January 1st was the start of a new plan year and for many employee benefit plans and those charged with governance may take the first quarter of 2019 to review plan provisions, benchmark investments or evaluate service providers. One area that should be reviewed is the balance in the forfeiture account. A forfeiture account is often a catch-all for forfeitures from a variety of sources, including non-discrimination testing failures, certain participant breaks-in-service, account balances for lost participants, and uncashed checks.
It’s the responsibility of those charged with governance for the plan to ensure these forfeitures are handled properly and in accordance with the plan document. While the process seems simple, the forfeiture account can be challenging to manage. Here are six things plan sponsors should know about forfeiture accounts.
1. Keep Good Records
A forfeiture account is often a catch-all for forfeitures from a variety of sources, including non-discrimination testing failures, certain participant breaks-in-service, account balances for lost participants and uncashed checks. It’s important to track the source of forfeited assets as some funds, such as uncashed checks, represent fully vested balances that have restricted use. Keeping good records also simplifies the transition process when changing service providers as trying to recreate and/or reconcile details of the forfeiture account can be a significant headache.
2. Follow the Plan
By law, forfeited assets must be distributed in ways that benefit the plan and participants. In general, the assets may be used to pay plan administrative expenses, reduce employer contributions, allocate an extra contribution to all participants or restore forfeited assets (such as for rehired employees). Some plans have very specific restrictions on how and when forfeitures may be used. Plans risk disqualification if forfeited assets are spent in ways not outlined by the plan document.

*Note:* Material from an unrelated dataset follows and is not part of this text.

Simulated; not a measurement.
{"formula": "Y2Mg17Ru4", "space_group": "I-42m", "property": "relaxed structure and formation energy", "method": {"name": "r²SCAN", "program": "dft", "known_error": "On alloys and other crystals with few anions or none in our tests, it missed measured formation enthalpies by 0.05 eV per atom and volumes by 1.5% on average. Its competing phases and elements may have used any of our builds. Put on one zero, their energies agreed within 0.13 meV per atom in nine of ten, but about one magnetic run in fifty ended in another state."}, "notes": ["A learned potential took the relaxation's first steps, and DFT finished it. No distortion of lower symmetry was looked for, except any that an order of spins or orbitals brings, so the crystal may be unstable against one.", "The hull is built from a list of measured and predicted phases of these elements, in the same method. Most of those were relaxed by a learned potential and then loosely by DFT, which in a few left the potential's cell as it was.", "In our tests the cohesive energies of 22 transition metals missed by 0.4 eV per atom on average, and a compound carries its elements' errors in proportion.", "The states at the Fermi level are averaged over about 0.1 eV.", "A label such as Mg1 counts that element's sites, in the structure's order.", "The formation energy is relative to hcp Y (ferromagnetic in r²SCAN, unlike the real metal; the moments lower that metal by about 40 meV per Y atom), hcp Mg and hcp Ru.", "Our list of phases has no other structure of this formula, so none was compared."], "structure": {"cell": {"a": 9.925, "c": 9.974}, "sites": [["Y", "4e", 0, 0, 0.3315], ["Mg", "2a", 0, 0, 0], ["Mg", "8g", 0.3072, 0, 0.5], ["Mg", "8i", 0.2164, 0.2164, 0.0692], ["Mg", "16j", 0.0492, 0.2957, 0.8112], ["Ru", "8i", 0.1821, 0.1821, 0.3333]], "relaxed_in": "r²SCAN", "before_relaxation": {"source": "a guess, made by putting other elements into another crystal's structure, and relaxing or resizing it with learned potentials", "space_group": "I-42m", "cell": {"a": 9.944, "c": 10.027}, "sites": [["Y", "4e", 0, 0, 0.332], ["Mg", "2a", 0, 0, 0], ["Mg", "8g", 0.3026, 0, 0.5], ["Mg", "8i", 0.215, 0.215, 0.0664], ["Mg", "16j", 0.0491, 0.2962, 0.8083], ["Ru", "8i", 0.1834, 0.1834, 0.33]]}}, "values": {"formation_energy_eV_per_atom": -0.042, "energy_above_hull_meV_per_atom": 76, "cohesive_energy_eV_per_atom": 2.76, "band_gap_eV": 0.0, "states_at_fermi_level_per_eV_per_atom": 0.51, "unenhanced_sommerfeld_coefficient_mJ_per_K2_per_mol_of_atoms": 1.21, "density_g_per_cm3": 3.36, "volume_Å3_per_atom": 21.36, "magnetic_order": "none", "dimensions_of_bonding": 3, "is_polar": false, "nearest_neighbours_Å": {"Y–Ru": 2.56, "Mg–Ru": 2.68, "Mg–Mg": 2.91}, "neighbours": {"Y": "2 Ru at 2.56 Å (179° apart), 9 Mg (4 at 3.30, 1 at 3.31 and 4 at 3.48 Å) and 1 Y at 3.36 Å [distorted cuboctahedron]", "Mg1": "12 Mg (4 at 3.12 and 8 at 3.52 Å) and 2 Y at 3.31 Å", "Mg2": "2 Ru at 2.75 Å, 6 Mg (2 at 2.91, 2 at 3.11 and 2 at 3.14 Å) and 2 Y at 3.48 Å", "Mg3": "2 Ru at 2.68 and 2.75 Å and 9 Mg at 2.91 to 3.35 Å", "Mg4": "2 Ru at 2.68 and 2.94 Å, 9 Mg at 3.00 to 3.52 Å and 1 Y at 3.30 Å", "Ru": "1 Y at 2.56 Å and 8 Mg (3 at 2.68, 3 at 2.75 and 2 at 2.94 Å)"}, "lowest_mixture_of_other_formulas": [{"formula": "YMg20Ru2", "space_group": "Fd-3m", "share_of_atoms": 0.627, "formation_energy_eV_per_atom": -0.081, "structure_is_by_analogy": true}, {"formula": "Mg3Ru2", "space_group": "P4_132", "share_of_atoms": 0.224, "formation_energy_eV_per_atom": -0.138, "structure_is_from": "the Materials Project"}, {"formula": "Y2Mg2Ru", "space_group": "I4/mmm", "share_of_atoms": 0.149, "formation_energy_eV_per_atom": -0.246, "structure_is_by_analogy": true}], "energy_above_that_mixture_meV_per_atom": 76}, "notes_on_the_results": {"notes": ["The relaxed crystal is itself among the listed phases, one built by analogy with a form of Ce₂Mg₁₇Ru₄.", "No lower state came from starting with parallel or opposed spins."]}, "run_times": {"relaxation_and_ground_state": ["The learned potential PET-MAD, first guess at the structure, which DFT may not use (23 atoms): 9 s on 4 vCPUs (AMD EPYC).", "r²SCAN single point, 2 runs (23 atoms): 26 s (4×4×4 k-mesh, light settings) and 77 s (3×3×3 k-mesh, spin-polarised) on 4 vCPUs (Intel Xeon).", "r²SCAN single point, 8 runs: from 8 s (23 atoms, 4×4×4 k-mesh, spin-polarised, light settings) to 65 s (46 atoms, 32 k-points, spin-polarised, light settings) on 16 vCPUs, summing to 4.7 min.", "r²SCAN relaxation (23 atoms, 5×5×5 k-mesh, 6 steps): 44 s on 16 vCPUs (Intel Xeon).", "r²SCAN single point with band energies (23 atoms, 5×5×5 k-mesh, bands at 59 k-points): 45 s on 16 vCPUs (Intel Xeon).", "Together these used 1.8 vCPU-hours."]}}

When using forfeitures to reduce employer contributions, those charged with governance need to verify that only nonvested assets are used. For example, if the forfeiture account has a $10,000 balance, of which $6,000 is nonvested assets and $4,000 is uncashed checks, the $4,000 cannot be distributed for the benefit of the plan or its participants since uncashed checks are fully vested.
3. Be On Time
The plan document should note when the assets are to be distributed. As a general rule, forfeitures must be used by the end of the plan year during which they were transferred to the account, but in certain cases may be used by the end of the plan year following the year of transfer. It’s critical to remember forfeitures cannot be rolled over year after year; follow the plan document to prevent this from happening.

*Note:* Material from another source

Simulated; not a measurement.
{"formula": "Cd5Te4S", "space_group": "R3m", "property": "surface energy and band edges", "of": {"face": "(0 1 -1 20)", "terminations": ["Cd5Te4S, with Cd5Te4S at 2.26 Å beneath it as cut", "Cd5Te4S, with Cd5Te4S at 2.26 Å beneath it as cut"]}, "method": {"name": "r²SCAN+rVV10 on a slab, with HSE06 for the band edges that are marked so", "program": "dft", "known_error": "In our tests on ten faces, ionisation energies were on average 0.4 eV off in HSE06 and 0.8 in r²SCAN, and up to 1.1 and 1.7 too low (MgO), and seven faces' affinities 0.3 and 0.4 eV off on average, and up to 0.9 and 1.2; the surface energy is untested."}, "notes": ["The cut breaks 5.6 Cd–Te (2.80 to 2.82 Å) and 1.4 Cd–S (2.53 to 2.67 Å) bonds per nm², for the two new faces together.", "The slab's two sides end in the same planes, but their atoms may lie differently, so its energy and stress are their means, and any pair of numbers has one for each.", "The slab is bare and stoichiometric. A learned potential (PET-OMat) chose its cut and starting positions, from which r²SCAN+rVV10 relaxed it, with its middle held. A reconstruction may have been missed.", "The remaining notes are on the crystal's structure and ground state.", "Without spin–orbit coupling, a narrow gap in r²SCAN+rVV10 of a compound of Sb, Te, Hg or Tl can be too wide as well as too narrow.", "With spin–orbit coupling a gap in r²SCAN+rVV10 is usually too narrow, so it needn't be nearer the real one than the gap without."], "caution": "Some of these results are doubtful; see the notes after them.", "values": {"mean_surface_energy_J_per_m2": 0.36, "ionisation_energy_eV": [5.4, 5.43], "electron_affinity_eV": [4.7, 4.72], "ionisation_energy_hse06_eV": [5.62, 5.64], "electron_affinity_hse06_eV": [4.49, 4.51], "mean_tensile_surface_stress_averaged_over_directions_N_per_m": 0.3, "outer_atoms_move_out_from_slab_middle_A": [{"Cd": -0.59, "Te": 0.29, "S": -0.27}, {"Cd": {"least": -0.9, "greatest": -0.43}, "Te": {"least": 0.23, "greatest": 0.33}, "S": -0.17}]}, "structure": {"cell": {"a": 4.513, "c": 55.361}, "sites": [["Cd", "3a", 0, 0, 0], ["Cd", "3a", 0, 0, 0.1949], ["Cd", "3a", 0, 0, 0.3898], ["Cd", "3a", 0, 0, 0.5974], ["Cd", "3a", 0, 0, 0.7923], ["Te", "3a", 0, 0, 0.1441], ["Te", "3a", 0, 0, 0.5466], ["Te", "3a", 0, 0, 0.7416], ["Te", "3a", 0, 0, 0.949], ["S", "3a", 0, 0, 0.3441]], "relaxed_in": "r²SCAN+rVV10", "starting_structure": "a calculated one from the Materials Project", "slab": {"atoms": 80, "thickness_A": 18.1, "surface_cell": {"a": 4.51, "b": 31.93, "gamma": 90.0}}}, "ground_state": {"method": "r²SCAN+rVV10", "program": "dft", "energy_above_hull_meV_per_atom": 31, "magnetic_order": "none"}, "notes_on_the_results": {"notes": ["Relaxing moves Cd atoms by up to 1.3 Å, so the values are of a face that has rearranged, and may no longer end as it was cut.", "The values leave out spin–orbit coupling, which takes the crystal's gap from 0.70 to 0.44 eV, and can move both band edges."]}, "run_times": {"this_property": ["The learned potential PET-OMat, first guess at the structure, which DFT may not use (10 atoms): 12 s on 4 vCPUs (AMD EPYC).", "The learned potential PET-OMat, screening and relaxations of candidate slabs, 4 runs (at most 128 atoms): from 68 s (1 face) to 3.9 min (14 faces) on 16 vCPUs (AMD EPYC), summing to 8.9 min.", "r²SCAN+rVV10 relaxation in a fixed cell (50 atoms, 6 k-points, cell with vacuum, 4 steps): 61 s on 16 vCPUs (AMD EPYC).", "r²SCAN+rVV10 relaxation in a fixed cell (50 atoms, 5 k-points, cell with vacuum, 4 steps): 6 s on one H100 GPU.", "r²SCAN+rVV10 single point, 5 runs: from 36 s (10 atoms, 128 k-points) to 7.8 min (50 atoms, 8 k-points, cell with vacuum) on 4 vCPUs, summing to 11 min.", "r²SCAN+rVV10 single point (50 atoms, 7 k-points, cell with vacuum): 5 s on one H100 GPU.", "r²SCAN+rVV10 relaxation in a fixed cell, 2 runs (80 atoms, cell with vacuum): 4.1 min (5 k-points, 5 steps) and 4.3 min (6 k-points, 6 steps) on 16 vCPUs (Intel Xeon).", "r²SCAN+rVV10 single point, 15 runs: from 36 s (50 atoms, 4 k-points, cell with vacuum) to 14 min (80 atoms, 21 k-points, cell with vacuum) on 16 vCPUs, summing to 64 min.", "r²SCAN+rVV10 single point with band energies, 2 runs (80 atoms, cell with vacuum): 5.6 min (8 k-points, bands at 11 k-points) and 7.9 min (7 k-points, bands at 13 k-points) on 16 vCPUs (Intel Xeon).", "r²SCAN+rVV10 single point with band energies, 2 runs (10 atoms, bands at 1 k-point): 22 s (64 k-points) and 27 s (100 k-points) on 4 vCPUs (Intel Xeon).", "HSE06 single point (10 atoms, 64 k-points): 22 s on 16 vCPUs (AMD EPYC).", "HSE06 single point, 2 runs (50 atoms, cell with vacuum): 7.3 min (3 k-points) and 8.5 min (4 k-points) on 16 vCPUs (Intel Xeon).", "Together these used 31 vCPU-hours and 11 s of an H100.", "These runs were for 6 cuts of its faces together."]}}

Recordkeepers can help manage these distributions with quarterly or other timely reminders reporting the forfeiture account balance. Those charged with governance should check with the service provider to see what notification or other assistance is available.

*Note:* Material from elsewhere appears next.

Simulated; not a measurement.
{"formula": "BaGa2As2O7", "space_group": "R32", "property": "relaxed structure and formation energy", "method": {"name": "r²SCAN", "program": "dft", "known_error": "On oxides and halides in our tests, it missed measured formation enthalpies by 0.07 eV per atom and volumes by 1% on average. Its competing phases and elements may have used any of our builds. Put on one zero, their energies agreed within 0.13 meV per atom in nine of ten, but about one magnetic run in fifty ended in another state."}, "notes": ["A learned potential took the relaxation's first steps, and DFT finished it. No distortion of lower symmetry was looked for, except any that an order of spins or orbitals brings, so the crystal may be unstable against one.", "The hull is built from a list of measured and predicted phases of these elements, in the same method. Most of those were relaxed by a learned potential and then loosely by DFT, which in a few left the potential's cell as it was.", "A label such as O1 counts that element's sites, in the structure's order.", "The formation energy is relative to bcc Ba, α-Ga, black As (not its usual form) and O₂ molecules.", "Our list of phases has no other structure of this formula, so none was compared.", "The gap in r²SCAN is typically 20 to 30% too narrow, by our tests."], "values": {"formation_energy_eV_per_atom": -2.02, "energy_above_hull_meV_per_atom": 0, "cohesive_energy_eV_per_atom": 4.8, "band_gap_eV": 4.54, "gap_is_direct": false, "least_direct_gap_eV": 4.63, "density_g_per_cm3": 4.31, "volume_Å3_per_atom": 17.29, "magnetic_order": "none", "dimensions_of_bonding": 3, "is_polar": false, "nearest_neighbours_Å": {"Ga–O": 1.76, "As–O": 1.78, "Ba–O": 2.78}, "neighbours": {"Ba": "6 O at 2.78 Å [BaO₆ trigonal prism; 6 more O at 3.55 Å]", "Ga": "4 O (1 at 1.76 and 3 at 1.86 Å) [GaO₄ tetrahedron, angles 105 to 114°]", "As": "3 O at 1.78 Å [AsO₃ trigonal pyramid]", "O1": "2 Ga at 1.76 Å (180° apart)", "O2": "1 As at 1.78 Å, 1 Ga at 1.86 Å (As–O–Ga 117°) and 1 Ba at 2.78 Å"}, "shortest_distances_of_other_pairs_Å": {"Ga–Ga": 3.52, "Ba–Ga": 3.92}, "lowest_mixture_of_other_formulas": [{"formula": "Ga2O3", "space_group": "C2/m", "share_of_atoms": 0.417, "formation_energy_eV_per_atom": -2.087, "structure_is_from": "the Materials Project"}, {"formula": "Ba2As6O11", "space_group": "P-1", "share_of_atoms": 0.372, "formation_energy_eV_per_atom": -1.792, "structure_is_from": "the Materials Project"}, {"formula": "Ba3(AsO4)2", "space_group": "R-3m", "share_of_atoms": 0.191, "formation_energy_eV_per_atom": -2.524, "structure_is_from": "the Materials Project"}, {"formula": "As", "share_of_atoms": 0.02}], "energy_above_that_mixture_meV_per_atom": 0}, "structure": {"cell": {"a": 5.357, "c": 25.048}, "sites": [["Ba", "3a", 0, 0, 0], ["Ga", "6c", 0, 0, 0.4296], ["As", "6c", 0, 0, 0.2302], ["O", "3b", 0, 0, 0.5], ["O", "18f", 0.019, 0.5953, 0.9336]], "relaxed_in": "r²SCAN", "before_relaxation": {"source": "a calculated one, made by putting other elements into a structure from the Materials Project or the Crystallography Open Database and relaxing it with the learned potential PET-OMat", "space_group": "R32", "cell": {"a": 5.423, "c": 25.602}, "sites": [["Ba", "3a", 0, 0, 0], ["Ga", "6c", 0, 0, 0.4303], ["As", "6c", 0, 0, 0.23], ["O", "3b", 0, 0, 0.5], ["O", "18f", 0.0178, 0.6, 0.933]]}}, "notes_on_the_results": {"notes": ["Through its 6 O, Ba shares corners with 6 Ga and 6 As. Through its 4 O, Ga shares corners with 3 Ba, 1 Ga (Ga–O–Ga 180°) and 3 As. Through its 3 O, As shares corners with 3 Ba and 3 Ga.", "The relaxed crystal is itself among the listed phases, one from OQMD.", "No moments survive from a start with parallel spins.", "The band gap is indirect, from Γ to a point near k = (0.3, 0.35, 1). The least direct gap lies at a point near k = (0.3, 0.3, 1.4). Here k is in the reciprocal axes of the conventional cell."]}, "run_times": {"relaxation_and_ground_state": ["r²SCAN single point, 2 runs (12 atoms): 26 s (49 k-points, spin-polarised) and 34 s (196 k-points) on 4 vCPUs (Intel Xeon).", "r²SCAN relaxation (12 atoms, 49 k-points, 6 steps): 14 s on 4 vCPUs (AMD EPYC).", "r²SCAN single point with band energies, 4 runs (12 atoms, 49 k-points): from 24 s (bands at 15 k-points) to 35 s (bands at 36 k-points) on 4 vCPUs (Intel Xeon), summing to 1.9 min.", "Together these used 13 vCPU-minutes."]}}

The Internal Revenue Service (IRS) and the Department of Labor (DOL) also expect plans to allocate forfeited assets on a timely basis. Forfeitures held unallocated for longer than permitted by the plan document, may be corrected using the IRS Employee Plans Compliance Resolution System (ECPRS). It may also be possible to go through the voluntary correction process without having to involve the IRS.
4. New Use for Forfeitures
Recently released IRS final regulations permit funding non-elective contributions (QNECs), qualified matching contributions (QMACs), and safe harbor contributions with forfeited assets. Previously, forfeitures could not be disbursed to fund these contributions due to certain funding restrictions. It’s important to check that the plan document allows the use of forfeitures to reduce employer contributions and does not prohibit their use to fund QNECs, QMACs or safe harbor contributions as a plan amendment may be needed in order to use forfeitures for these purposes.